FOR almost a month now, the national government has been operating on a reenacted budget, as the P3.75-trillion 2019 National Appropriations Bill has yet to be approved by Congress and signed into law by President Duterte.
Despite the delay, all government offices remain open and all government employees continue to work, because of our constitutional provision for an automatically reenacted budget in case of any delay in Congress. The US government does not have this provision, which is why it is now in the middle of a worsening crisis as many agencies such as national prisons and airports have had to let most of their personnel go on furlough. President Trump has refused to sign the budget until Congress includes $5.7 billion for a wall along the US-Mexico border.
While the Philippine government does not have this problem, the continuing non-enactment of the 2019 National Budget is holding back several major programs of the Duterte administration, notably the “Build, Build, Build” infrastructure program. If the 2019 National Budget is still unenacted by the end of the first quarter in March, some P44 billion planned for these and other projects cannot be released.
There was hope last December that all differences between the Senate and the House of Representatives could be resolved by the middle of this month of January so that the 2019 National Appropriation Act would now be in effect. But after the Senate eliminated what it considered “pork barrel” inserted by congressmen in their bill, the House has announced that it too will now take its time scrutinizing the Senate version to root out what they believe to be the senators’ own “pork barrel.”

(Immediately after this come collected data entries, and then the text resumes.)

Computed values

aqueous [Co(CH2N5)(H2O)5]²⁺ (octahedral, quintet, ligand bound by 1 ring N; ligand, in any protonation state: 5-aminotetrazolate) was studied in ωB97M-V/SMD//B3LYP-D4 with no outer waters (remark: a ligand is largely a radical, so the oxidation state is only formal), where its HOMO energy equals -9.829 eV, its E(LUMO) (may correspond to a diffuse state) equals -2.794 eV, its continuum solvation energy equals -954.1 kJ mol⁻¹ and its μ about the COM equals 20.70 D.
Within r²SCAN molecular dynamics, the recoil ejection of Br from the surface of initially bare monoclinic HfO2(-111), then modified (O replaced by 2 Br: 3.1 per nm²) (single trajectory, topmost Br bonded to 1 surface Hf atom and given 4.961 eV of kinetic energy along the outward normal, 1.31 nm² supercell, T = 0 K) (remark: the fragment may still share charge with the slab where its flight was stopped) is found to have a peak pull-back force F_max(Br) of 1.81 eV/Å, an outward normal displacement of Br at peak force of 0.54 Å, an emission angle with respect to the normal at the moment the bromine escapes the surface of 3 deg, an E_kin,∥(Br) on clearing the surface of 0.00 eV, a kinetic energy Ek of the slab as the bromine atom comes free of the surface of 0.19 eV and a largest slab-atom displacement at the moment the ejected Br comes clear of 0.16 Å.
Within unimolecular rate theory on PBE0-D3(BJ), gaseous N2 (at 10 Pa with 100 Pa N2 as the bath gas) (remark: the same calculation in ωB97M-V missed its lab check on main-group rates) is found to have an upper bound on the total one-step unimolecular decomposition rate constant, as log10(k/s⁻¹), at 100 °C of -123.3, an upper bound on the total one-step unimolecular decomposition rate constant, as log10(k/s⁻¹), at 200 °C of -95.8, an upper bound on the total one-step unimolecular decomposition rate constant, as log10(k/s⁻¹), at 300 °C of -78.0 and an upper bound on the total one-step unimolecular decomposition rate constant, as log10(k/s⁻¹), at 400 °C of -65.5.
Within ωB97M-V//ωB97X-D3(BJ), gaseous CrCl3 (name: chromium trichloride) is found to have a ground state multiplicity M of 4.
the intermediate in the aqueous oxidation of the In-N bond of In(OH)2(H2O)-NH2 (a cluster model of InN) by H2O2 (3 further explicit waters, etchant at 1 mol/L, multistep oxidation; at this point: with the bond whole and a new group other than water on the metal) was studied in B3LYP-D4/C-PCM, where its length of the In–N bond to the leaving group equals 2.278 Å.
Within r2SCAN meta-GGA, a Ga atom (bonded to 5 O; 3.86 Å from the defect) at interstitial H (charge +1; as a hydroxyl; nearest metals Ga at 2.5 Å, Ga at 2.5 Å, In at 2.7 Å, In at 2.7 Å and In at 3.0 Å) in amorphous InGaZnO4 (cooled at 3 K/ps) (remark: such values missed their lab check; a learned potential made the glass) is found to have a ⁷¹Ga quadrupole coupling C_Q (eQV_zz/h) of -19.9 MHz and a η (EFG) of 0.52.
Within r²SCAN ΔSCF, an O atom (neighbours Ga at 1.92 Å (which has 4 O), Ga at 1.93 Å (4 O), In at 2.14 Å (5 O); 2.51 Å from the defect) at an O vacancy (charge +2; the missing O was bonded to 1 In and 3 Ga; nearest metals Ga at 2.2 Å, In at 2.3 Å, Ga at 2.5 Å, Ga at 2.6 Å and Ga at 3.0 Å) in amorphous mixed oxide of indium, gallium and zinc in the atomic proportions 1:3:2 (remark: not checked against measurements; a learned potential made the glass; without the cell's charged background, about 0.2 eV higher per unit of positive charge) is found to have a XPS chemical shift ΔEb of the O 1s level relative to its mean in the defect-free film of 0.65 eV.
The reaction SiH3CH3(g) → SiH2CH3* + H* (dissociative adsorption; SiH2CH3 goes to the P atom and H to the Si atom) at the two atoms of one dimer (bare Si and bare P) on clean Si(001)-2×1 (2.36 nm² cell) was studied in r²SCAN+rVV10, where its Si–P distance for the bond formed in the reaction, in the product equals 2.28 Å and its H–Si distance for the bond formed in the reaction, in the product equals 1.49 Å.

We realize that the senators and congressmen are only doing their job in thoroughly going through the national budget proposals but the exchange of charges and the recriminations have been particularly bitter his year, with a House official daily and openly accusing a Cabinet member of inserting billions for projects.
Now that the two chambers of Congress have approved their versions of the bill, the next step will be a meeting of the bicameral conference committee to resolve differences between the two bills. Sen. Panfilo Lacson said he expects a “bloody” confrontation between the senators and congressmen.
We hope, however, that the bicameral sessions will not take too long, that the differences can be amicably resolved, and a consensus can be quickly arrived at, so that the 2019 National Budget can go into effect and all those long-delayed national development projects can begin.